Pets in college: Worth the trouble?

As an annoyingly avid pet lover, I’ve countlessly considered adopting a dog, buying a hamster or some other small animal and basically anything regarding cuddly companions. As my senior year is coming to its last semester, though, I’ve realized that not getting a pet (one that my parents would have objected to tenfold) was probably in my (and the pets) best interest.

So, before you consider adopting or buying a furry (or scaly…) friend, consider the aspects of your college life that will indefinitely be subject to change: money, time and energy. Also, consider the alternatives to having a pet that will save you (and probably the pet) from unnecessary commitments and stress.

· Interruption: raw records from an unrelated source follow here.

Computed values

| formula | symmetry | theory | result |
|---|---|---|---|
| V2(PO4)3 | P21/c | r2SCAN+U | NN P–O separation 1.51 Å; NN V–O separation 1.80 Å |
| Na2SnF4 | C2/c | r2SCAN with spin–orbit coupling | valence-band spin splitting Δv 0.00 meV; α (VB spin splitting) 0.00 eV Å; conduction-electron spin splitting 0.00 meV; conduction band spin splitting parameter αc 0.00 eV Å |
Calculated properties

crystal  space group  method  average volume per atom [Å3/atom]  lab value
Li3AgGa2Al3  P-62m, hexagonal  PET-MAD-S 1.6 (machine-learned potential)  16.0  -
Au2AgZn4  R-3m, rhombohedral  SevenNet-l3i5 (machine-learned potential)  17.5  -
Ir4SbAs3Te4  P1  GGA-PBEsol  20.2  -
CsMgInAs2  C2/m  AM05  32.7  -
CaZnCl4  I4_1/a, tetragonal  PBEsol+D3(BJ)  22.0  -
InAu3Sn3  R-3, rhombohedral  GGA-PBEsol  24.3  -
Hg4Pd5  I4/mmm, tetragonal  r²SCAN  17.7  -
Ti2Cr  I4/mmm, tetragonal  GGA-PBEsol  14.6  -
CaAg2GeS2Se2  C2, monoclinic  PET-MAD-S 1.6 (machine-learned potential)  23.6  -
Y5Au4Al  P4/mmm, tetragonal  GGA-PBEsol  22.5  -
Fe3Co2Pd  P4/mmm  GGA-PBEsol  11.7  -
Ru4NiAl5  C2/m, monoclinic  r²SCAN  13.0  -
Ir5CuAl4  P4/mmm, tetragonal  SevenNet-0 (machine-learned potential)  13.7  -
ScZrNi2  Fm-3m, cubic  r²SCAN  16.0  -
Nb3WSe8  Cm, monoclinic  rVV10  22.4  -
HfTa2SiGe  Pmc2_1, orthorhombic  GGA-PBEsol  16.4  -
Rb2NaLiCu2As2  Pm  PET-MAD-S 1.6 (machine-learned potential)  26.5  -
Ni2AgSn4  C2/m, monoclinic  r²SCAN  19.8  -
BaMn2Ge2  I4/mmm  GGA-PBEsol  20.2  -
WRuCuNi  Pmmm, orthorhombic  MACE-MPA-0 (machine-learned potential)  13.1  -
Y3CuGa2Al3  P-62m, hexagonal  r²SCAN  19.7  -
Y3PdZn3Si2  P-62m, hexagonal  r²SCAN  19.2  -
Ca2Zr3O8  C2/m  SevenNet-l3i5 (machine-learned potential)  14.8  -
Cd4SeSPo2  I-4  r²SCAN+rVV10  31.8  -
TiPd8  I4/mmm, tetragonal  r²SCAN  14.9  -
Sn2GeS2Se4  C2/m, monoclinic  PET-OMat-S+D3(BJ) (machine-learned potential)  23.5  -
PdIn2  I4/mcm, tetragonal  GGA-PBEsol  20.0  -
TaW2  P6_3/mmc, hexagonal  r²SCAN+SOC  17.3  -
BaSrNi2O6  P-6m2, hexagonal  GGA-PBEsol  12.3  -
Ca2Sc3Se6  C2/m, monoclinic  PET-MAD-S 1.6 (machine-learned potential)  24.6  -
ZnSiO3  Pnma  MACE-MPA-0 (machine-learned potential)  8.6  ZnSiO3 (C2/c): volume = 11.05 Å³/atom (diffraction)
LaBi2Sc3O9  Cm, monoclinic  r²SCAN  13.8  -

Computed values

Compound  Symmetry  System  Method  Near-Fermi-level density of states (DOS, window half-width ≈ 0.4 eV) [states/eV per atom]
Ta7YSe4  C2/m  dopants on nearby sites  r2SCAN meta-GGA  0.535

We ran r2SCAN meta-GGA on TaNbSb2O10 (space group Amm2) (remark: doubtful) and found that its hole mass (harmonic mean over directions) is 8.175 m_e. We ran DFT-LDA on LiRbK2OI2 (space group I4mm) (remark: doubtful) and found that its hole mass (harmonic mean over directions) is 1.386 m_e. When GaAl3AsP2Sb (space group Cm) is calculated with optPBE-vdW, the hole mass (harmonic mean over directions) is 0.217 m_e, the highest zone-centre vibration of the computed cell is 387.6 cm⁻¹ and the energy of mixing from GaAl3P3Sb and GaAl3As3Sb in the R3m structure is 3.362 meV/atom. We ran DFT (PBEsol) on LaLu3Te4F4 (space group Imm2) and found that its hole mass (harmonic mean over directions) is 0.350 m_e, its shear modulus (Hill average) is 43.97 GPa, its Young's modulus (Hill average) is 112.2 GPa, its Poisson's ratio (Hill average) is 0.276 and its longitudinal speed of sound in a polycrystal is 4.114 km/s. We ran DFT (PBEsol) on CsNa2SbSeS3 (space group Cm) and found that its hole mass (harmonic mean over directions) is 1.824 m_e, its shear modulus (Hill average) is 8.25 GPa, its Young's modulus (Hill average) is 21.58 GPa, its highest zone-centre vibration of the computed cell is 365.1 cm⁻¹, its energy of mixing from CsNa2SbSe4 and CsNa2SbS4 in the I-42m structure is 0.348 meV/atom and its Poisson's ratio (Hill average) is 0.308. We ran r2SCAN meta-GGA on potassium lanthanum indium iodide (KLaIn2I6) (space group R3) and found that its hole mass (harmonic mean over directions) is 0.891 m_e. When GaAlB2N4 (space group Amm2) is calculated with DFT (PBEsol), the hole mass (harmonic mean over directions) is 0.619 m_e, the shear modulus (Hill average) is 178.4 GPa, the Young's modulus (Hill average) is 437.4 GPa, the Poisson's ratio (Hill average) is 0.226 and the Vickers hardness (empirical estimate) is 26.93 GPa. When W4Se5STe2 (space group Cm) is calculated with r²SCAN+rVV10 (remark: doubtful), the hole mass (harmonic mean over directions) is 0.631 m_e.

DFT results

Compound & Theory & Length of the breaking Ru-H bond in the transition state [angstrom] & Rigid-slab imaginary frequency at the first-order saddle point, given as a positive number [1/cm] & q$_{ads}$(TS), net Bader charge [e] & E$_{ZPE}$(TS) − E$_{ZPE}$(IS) [eV] \\
\hline
RuH(a) → Ru(a) + H(a) dissociation step on the Ru(0001) facet & rev-vdW-DF2 & 1.91 & 307 & -0.18 & -0.05 \\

{"compound": "Ga2AlAs3", "space_group": "Imm2, orthorhombic", "system": "+0.8% uniaxial strain parallel to [010]", "method": "GFN1-xTB (tight binding)", "elastic strain energy [meV per atom]": 0.362, "longitudinal stress in uniaxial tension (+) or compression (−) [GPa]": 0.611}
{"compound": "Al2O3", "space_group": "R3m, rhombohedral", "system": "+2.4% uniaxial strain parallel to [0001]", "method": "DFT (PBE)", "elastic strain energy [meV per atom]": 5.291, "longitudinal stress in uniaxial tension (+) or compression (−) [GPa]": 7.812}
At the HSE06+D3 level, AgGaP2Se6 (space group P-31c) shows a calculated band gap of 1.48 eV. When AgGaP2Se6 (α, orthorhombic, Pbca) is measured, the band gap is 2.6 eV.
At the MS-PBEl level, the Mg_Ga× defect (site 2 of 2) in trigonal Ga1 Mg2 (space group P31m) (54 atoms/cell) (remark: doubtful: the cells may differ in a second way, such as a distortion that only some of them made, so their differences needn't come from the stated change) shows a density of states within about 0.4 eV of the Fermi energy of 0.341 states/eV per atom.
According to HSE, monoclinic Al2 C2 Ta1 Zr3 (space group Cm) (remark: doubtful: it includes the strain energy of another functional's geometry) has a formation energy from the elements of -0.78 eV/atom.
At the HSE level, the V_Ba× defect (8-fold site) in triclinic As1 Ba2 Hg1 Sb1 (space group P1̄) (30 atoms/cell) shows a calculated largest spacing between adjacent energy levels near the Fermi level of 0.686 eV and a calculated energy gap between occupied and unoccupied states of 0.000 eV.
According to r²SCAN, the (101̄0) surface of rhombohedral Al1 Y4 Zn3 (space group R3̄m) (5.8-Å-thick slab) has a workfunction of 3.26 eV.
At the HSE level, the Au_Mg defect (site 1 of 3) in monoclinic Mg3 O4 Zn1 (space group Cm) (1-in-12 replacement) shows a calculated largest spacing between adjacent energy levels near the Fermi level of 1.252 eV, a calculated energy gap between occupied and unoccupied states of 1.062 eV, a total spin moment ms of the cell of 1 Bohr magnetons and a highest spin moment of any atom of 0.423 Bohr magnetons.
At the HISS level, monoclinic Mo2 S6 Se4 W3 (space group Cm) shows a calculated band gap of 1.59 eV.
According to SevenNet-l3i5 (machine-learned potential), tetragonal Ag1 Cu1 La1 Y1 (space group P4mm) has a formation energy from the elements of -0.25 eV/atom.
At the r²SCAN+D3(BJ) level, monoclinic Al3 As1 Bi1 Ga1 P2 (space group Cm) shows a volume per atom of 23.3 Å³ per atom.
At the SOGGA11 level, monoclinic Ba3 Cd3 Ga6 Li1 Zn2 (space group C2) (remark: doubtful: it includes the strain energy of another functional's geometry) shows an energy relative to the composition-weighted average of BaZnCdGa₂ and BaLiCdGa₂ in their Imm2 forms of -0.596 meV per atom.
According to r²SCAN+D4, the Sb_S defect (site 1 of 3) in hexagonal Ga₂S₃ (space group P6₁) (1-in-18 replacement) (remark: doubtful: it includes the strain energy of another functional's geometry) has a substitution energy of 2.50 eV.
According to GGA-PBEsol, monoclinic Al1 Pt5 (space group C2/m) has a density of states within about 0.2 eV of the Fermi energy of 0.810 states/eV per atom.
First-principles data

We ran r²SCAN+rVV10 on HfSe (space group P-6m2) and found that its bulk modulus B0 is 141 GPa.
When the (001) surface of Co2GaAl (space group P4/mmm) is calculated with r2SCAN, the vacuum work function is 4.52 eV.
When CaAgBi (space group P6_3mc) is calculated with r2SCAN, the average volume per atom is 26.6 Å3/atom.
When the (210) half-Heusler ScNiSb surface (space group F-43m) (no spin) is calculated with r2SCAN, the specific surface energy is 1.62 J/m^2.
When α-aluminium orthophosphate is calculated with G₀W₀@r²SCAN, the calculated Eg,dir − Eg (G0W0, no excitonic effects) is 0.09 eV.
When half-Heusler MgPtSb is calculated with the RPA on a second structure type (on r²SCAN's orbitals), the relative energy of the PbFCl-type phase in the random-phase approximation is 194 meV atom⁻¹.
We ran the RPA on formation and cohesion (on r²SCAN's orbitals) on Ta2CrOs (space group Fm-3m) and found that its RPA cohesive energy is 7.43 eV atom⁻¹ and its RPA-calculated E_form is -0.318 eV atom⁻¹.
When DyP (space group Fm-3m) is calculated with r²SCAN, Reuss's bound at 300 K, the BR (300 K, r2SCAN) is 89.5 GPa.
When the (111) VMnB3 surface (space group Cmcm) is calculated with r2SCAN, the vacuum work function is 4.71 eV.
When Ti2SnO6 (space group P-31m) is calculated with r²SCAN+U, the average volume per atom is 10.8 Å3/atom.
When NiAs-type iron monoantimonide (double counting: fixed, kelvin: 600) is calculated with r²SCAN+DMFT at 600 K with a fixed double counting, paramagnetic, the DMFT bandgap Eg in the PM phase is 0.0 eV.
We ran r2SCAN on the (11-22) ThFe4Co surface (space group P-6m2) and found that its vacuum work function is 3.68 eV.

Calculated properties

With HSE12s, we obtain for the (10-10) surface of Mg2NiSi (P63/mmc) (10.6 Å film) a vacuum work function of 3.44 eV.

Calculations on a freestanding sheet of TiCr3Te8 (R-3m) (number of layers: 1) with r2SCAN+rVV10 (remark: doubtful) yield a vacuum work function of 5.45 eV.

According to an article in Fox Business, the yearly cost of having a dog can range from $360 to $2,520 or more. In all reality, it may be better to wait to get your companion after graduation (or even better: after you get a job) so you can have the money to properly care for your pet.

Still not convinced? Not only must you spend money on your pet, but, depending on the pet, you’re going to have to spend a lot of time. If you get a puppy, you’re going to have to stay in on the weekends and train him or her, and that includes housebreaking and not tearing apart your couches and chewing on other furniture. According to the Dog Breed Information website, puppies need to be let outside to go to the bathroom approximately six times a day. Can you be home that many times during the day?

Not to mention, there are ways to get your pet fixes without adopting or paying for a pet. Petland on State Street allows students to come and play with the puppies and pet some of the other animals as well. If you fill out a form, you can volunteer at the Athens County Dog Shelter and walk dogs (the shelter is open six days a week). Alternatives exist, and it’s better to opt for those when you have time than giving a pet a mediocre life based on your minimal free time.

Not to say it can’t be done. I have plenty of friends that have adopted/bought pets and have given them great lives. It’s just a matter of time and commitment. Not to mention, A LOT of money. So, consider the above before taking a responsibility that may make your workload beyond stressful. After all, adopting pets isn’t only about making your life better: it’s about giving them a better life, too.